Council Member Singer moved to approve the resolution; the motion was seconded and the council approved the grant application in a roll-call vote, which the clerk reported as "the motion passes with 7 ayes." The council then invited Fire Chief Alan Robinson to explain the device.

"This is just a grant application for a, Raman spectrum analyzer basically," Chief Alan Robinson told the council. He said the device analyzes solids and liquids and can identify many substances from a library of chemicals. "It has a very large library, of chemicals, upwards to 30,000 different chemicals that we'll identify," Robinson said.

Robinson told the council the department has an older unit manufactured around February 2010 that is outdated and no longer supported by the original maker. He said the proposed unit is portable "no larger than my notebook" and would be kept as a deployable asset in the city's hazardous materials trailer and made available for regional response when needed. Robinson said local teams in Laramie have similar equipment but that waiting on a distant team can take several hours.

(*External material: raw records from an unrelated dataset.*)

S12 -0.00090 0.00079 -0.00027
S13 0.00205 -0.00118 -0.00157
S14 -0.00132 -0.00193 0.00025
S15 -0.01441 -0.00614 0.00093
S16 0.12639 0.06189 0.00164
S17 -0.00301 -0.00039 0.00275
S18 -0.00041 0.00068 0.00024
S19 -0.00700 -0.00152 -0.00167
S20 -0.00195 -0.00022 0.00230
S21 -0.00080 0.00024 -0.00007
S22 0.00011 0.00072 -0.00079
S23 0.00110 -0.00007 -0.00005
S24 -0.00106 -0.00543 -0.00153
Ca1 -0.01257 0.00810 0.00366
Ca2 -0.00205 0.00047 0.00010
Se1 0.00096 -0.00120 -0.00109
Se2 -0.00079 0.00008 -0.00001
Se3 0.00009 -0.00093 0.00098
Se4 -0.00071 0.00060 -0.00174
Se5 -0.00135 -0.00055 0.00192
Se6 0.00150 0.00052 0.00099
Se7 0.00199 -0.00018 -0.00115
Se8 0.00232 0.00139 -0.00085
Hf1 -0.01440 -0.00680 -0.01029
Hf2 0.00268 0.00347 -0.00125
Hf3 -0.04615 -0.04680 0.00544

S16 moved by 0.00402 0.01445 -0.00001
S1 -0.00033 -0.00078 -0.00106
S2 -0.00163 -0.00016 -0.00259
S3 0.00051 -0.00003 -0.00125
S4 0.00078 0.00151 -0.00659
S5 0.00339 0.01589 0.00776
S6 0.00197 0.01100 0.00629
S7 0.00572 0.00028 0.00481
S8 0.00141 0.00073 -0.00430
S9 -0.00036 0.00542 -0.00890
S10 0.00100 0.00012 0.00069
S11 -0.00078 -0.00204 0.00063
S12 -0.00172 0.00176 -0.00204
S13 -0.00027 -0.00012 0.00132
S14 0.00124 0.00003 -0.00103
S15 0.01378 0.01386 -0.00014
S16 -0.09086 -0.17296 0.00258
S17 -0.00276 0.00007 0.00311
S18 0.00063 -0.00041 0.00090
S19 0.00497 0.00089 0.00043
S20 0.00173 0.00287 -0.00507
S21 -0.00127 -0.00029 -0.00101
S22 -0.00089 -0.00085 0.00425
S23 -0.00061 0.00494 0.00447
S24 0.00289 0.00066 -0.00065
Ca1 -0.00871 0.01176 -0.00055
Ca2 0.00135 0.02795 -0.00300
Se1 -0.00037 -0.00230 0.00024
Se2 -0.00023 -0.00017 0.00015
Se3 0.00104 0.00090 -0.00023
Se4 -0.00047 0.00062 -0.00223
Se5 -0.00087 -0.00034 0.00164
Se6 0.00180 0.00080 0.00083
Se7 0.00203 -0.00017 -0.00219
Se8 0.00204 0.00100 -0.00113
Hf1 0.01146 0.01789 0.00851
Hf2 -0.00109 -0.00283 0.00334
Hf3 0.05347 0.06251 -0.00799

S16 moved by -0.00402 -0.01445 0.00001
S1 0.00345 0.00186 0.00327
S2 -0.00208 -0.00116 -0.00192
S3 0.00053 -0.00095 -0.00035
S4 -0.00042 -0.00361 0.00707
S5 -0.00355 -0.01526 -0.00771
S6 -0.00078 -0.01009 -0.00562
S7 -0.00593 0.00122 -0.00331
S8 -0.00176 -0.00254 0.00287
S9 -0.00027 -0.00637 0.00848
S10 0.00065 0.00031 0.00010
S11 -0.00011 0.00060 -0.00023
S12 -0.00057 -0.00016 0.00037
S13 0.00254 -0.00029 -0.00157
S14 -0.00157 -0.00167 0.00092
S15 -0.01430 -0.01451 0.00209
S16 0.09375 0.17339 -0.00373
S17 -0.00314 -0.00037 0.00286
S18 -0.00074 0.00094 -0.00058
S19 -0.00366 -0.00023 0.00049
S20 -0.00446 -0.00170 0.00404
S21 -0.00136 -0.00068 0.00015
S22 0.00053 0.00084 -0.00038
S23 0.00170 -0.00355 -0.00409
S24 -0.00256 -0.00191 -0.00026
Ca1 0.00963 -0.01109 -0.00129
Ca2 -0.00315 -0.02490 0.00268
Se1 0.00136 -0.00090 -0.00148
Se2 -0.00041 0.00011 -0.00063
Se3 0.00008 0.00082 0.00017
Se4 -0.00079 0.00069 -0.00163
Se5 -0.00150 -0.00061 0.00189
Se6 0.00111 0.00055 0.00106
Se7 0.00183 -0.00033 -0.00104
Se8 0.00275 0.00119 -0.00070
Hf1 -0.01058 -0.01738 -0.00894
Hf2 0.00229 0.00406 -0.00271
Hf3 -0.05848 -0.06632 0.00969

S16 moved by 0.00014 0.00325 0.01464
S1 0.00530 0.00187 0.00631
S2 -0.00174 -0.00070 -0.00086
S3 0.00172 -0.00181 -0.00036
S4 -0.00052 -0.00636 0.00232
S5 0.00257 0.00177 0.00065
S6 0.00396 0.00919 0.00239
S7 0.00848 0.00195 0.00086
S8 -0.00242 -0.00581 0.00202
S9 -0.00037 -0.00509 0.00256
S10 0.00088 -0.00014 0.00070
S11 -0.00890 0.00438 0.00650
S12 -0.00172 0.00137 -0.00319
S13 0.00020 0.00014 0.00033
S14 -0.00038 -0.00072 -0.00069
S15 -0.00152 -0.00024 0.00127
S16 -0.01679 -0.03305 -0.08341
S17 -0.00284 0.00008 0.00305
S18 0.00033 -0.00013 0.00007
S19 0.00305 0.00021 -0.00147
S20 -0.00649 -0.00075 0.00143
S21 -0.00095 -0.00001 0.00028
S22 0.00013 0.00017 0.00750
S23 -0.00029 0.00467 0.00426
S24 -0.00007 0.00156 0.00047
Ca1 -0.00603 0.00436 0.00636
Ca2 -0.00056 0.00336 0.00401
Se1 0.00090 -0.00149 -0.00103
Se2 -0.00081 0.00003 -0.00081
Se3 -0.00021 -0.00078 0.00051
Se4 -0.00101 0.00065 -0.00175
Se5 -0.00122 -0.00043 0.00179
Se6 0.00101 0.00082 0.00139
Se7 0.00133 -0.00051 -0.00155
Se8 0.00318 0.00013 -0.00142
Hf1 0.00582 0.00517 0.03419
Hf2 0.00221 0.00233 0.00090
Hf3 0.01376 0.01381 0.00440

S16 moved by -0.00014 -0.00325 -0.01464
S1 -0.00231 -0.00087 -0.00429
S2 -0.00198 -0.00062 -0.00367
S3 -0.00064 0.00079 -0.00121
S4 0.00088 0.00439 -0.00177
S5 -0.00276 -0.00070 -0.00041
S6 -0.00282 -0.00828 -0.00165
S7 -0.00885 -0.00047 0.00068
S8 0.00201 0.00392 -0.00344
S9 -0.00025 0.00414 -0.00282
S10 0.00077 0.00057 0.00007
S11 0.00837 -0.00602 -0.00637
S12 -0.00057 0.00021 0.00151
S13 0.00203 -0.00052 -0.00056
S14 0.00008 -0.00093 0.00056
S15 0.00136 -0.00018 0.00064
S16 0.01580 0.03129 0.08665
S17 -0.00307 -0.00040 0.00292
S18 -0.00047 0.00066 0.00020
S19 -0.00186 0.00044 0.00234
S20 0.00373 0.00193 -0.00251
S21 -0.00168 -0.00098 -0.00117
S22 -0.00052 -0.00020 -0.00382
S23 0.00136 -0.00320 -0.00388
S24 0.00040 -0.00286 -0.00136
Ca1 0.00665 -0.00356 -0.00823
Ca2 -0.00155 -0.00302 -0.00421
Se1 0.00010 -0.00170 -0.00024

When asked how often the machine would be used, Robinson said it is not needed frequently but that there have been "occasions within the last year that we could have used it a couple of times." He said the spectrometer can help classify unknown materials beyond the nine DOT hazard classes currently used to decide immediate safety measures.

The resolution recorded in the council packet authorizes City of Rawlins Fire Chief Alan Robinson as the designated representative to submit the FEMA State Homeland Security Program grant application for $103,550.

If awarded, the grant would fund acquisition of the spectrometer; the council did not adopt any policy changes beyond approving submission of the application.